Mutuals Pin Hopes for Dividend-Waiver Relief on Shelby Bill

An obscure provision in the regulatory relief bill championed by Sen. Richard Shelby, R-Ala., is giving mutual holding companies hope that a threat to their business model will be removed.

Shelby's bill, the Financial Regulatory Improvement Act of 2015 would eliminate an existing requirement that mutual holding companies seek approval from the Federal Reserve Board before waiving dividends on corporate shares. Mutuals have complained that the process, which began in 2010, is cumbersome and costly.

Though the issue seems esoteric, advocates for the mutual industry said the waiver issue has important real-world consequences, arguing that it has contributed to an exodus of banks out of mutuality and into stock ownership.It's also a change that mutuals have sought since the request process sprang out of the Dodd-Frank Act.
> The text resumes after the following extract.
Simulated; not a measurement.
{"series": "Thermal ALD from Rh(C2H4)2Cp and O2", "what_changes": "the film or its face", "about": "These values are gathered from the members' own records, and the series may have further members that aren't given here. A pair of members is compared in the methods that have both. The methods disagree on it if two put it in opposite orders, each by more than any stated margin, and it's otherwise too close to tell if one is within that margin. Signs are counted likewise. A percentage is null where the mean size is within the margin. Agreement between methods doesn't show that they're right.", "quantities": [{"quantity": "the lowest temperature at which the film grows, limited or not, in K", "methods_and_checks": ["Our own mean-field simulations of thermal ALD on one face of the film, every 25 °C from 50 to 650 °C, with rate constants from plane-wave DFT: rev-vdW-DF2's structures and vibrations, and each functional's single points. Doses are 10 Pa of the precursor for 2 s and 100 Pa of each co-reactant for 10 s. optB88-vdW is close kin to rev-vdW-DF2, and RPBE has no dispersion, which can give a molecule a false barrier to landing. The model has only the film's own surface and buries free carbon only where a quantity says so, so it can miss the decomposition that ends a real window. It assumes that by-products never return, so that an uphill cycle can run, that a dose of Si or B limits itself, and that just one layer of a compound film can react in a cycle, and mixes freely. It also assumes that H and a co-reactant's own species don't crowd the precursor's, though in DFT's layers they do. Many windows rest on that, so a note gives rev-vdW-DF2's value with shared crowding where it differs. Each cycle has its own list of steps, whose choice can change a carbon-bearing precursor's growth hundreds of times, and decide whether there is any. A full layer can jam, since a step's products need their whole size in it, which can give a false lack of growth. Growth can be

"For the first time in a long time, we've gotten some attention," said Kip Weissman, a lawyer at Luse Gorman who represents a number of mutual holding companies. Ending dividend waiver requests "is by no means the lead item in Shelby's bill, but it could be the beginning of something good."

The Shelby bill passed its first hurdle, a vote in the Senate Banking Committee, by a party-line 12-10 margin on Thursday. As that result indicates, there are plenty of points of disagreement between Republicans and Democrats. They disagree, for example, on what the threshold for a systemically important financial institution should be. If no workable compromise is reached, the entire bill would die.

Still, mutuals are thrilled to be included in the process.

"This is the train that is leaving the station," said Douglas Faucette, counsel to America's Mutual Holding Companies, an industry advocacy group.

Created in 1987 by the Competitive Banking Equality Act, the mutual holding company structure is a hybrid. Subsidiaries are depositor-owned mutual savings banks, while the holding companies are publicly traded and are authorized to sell up to 49.9% of their shares to investors.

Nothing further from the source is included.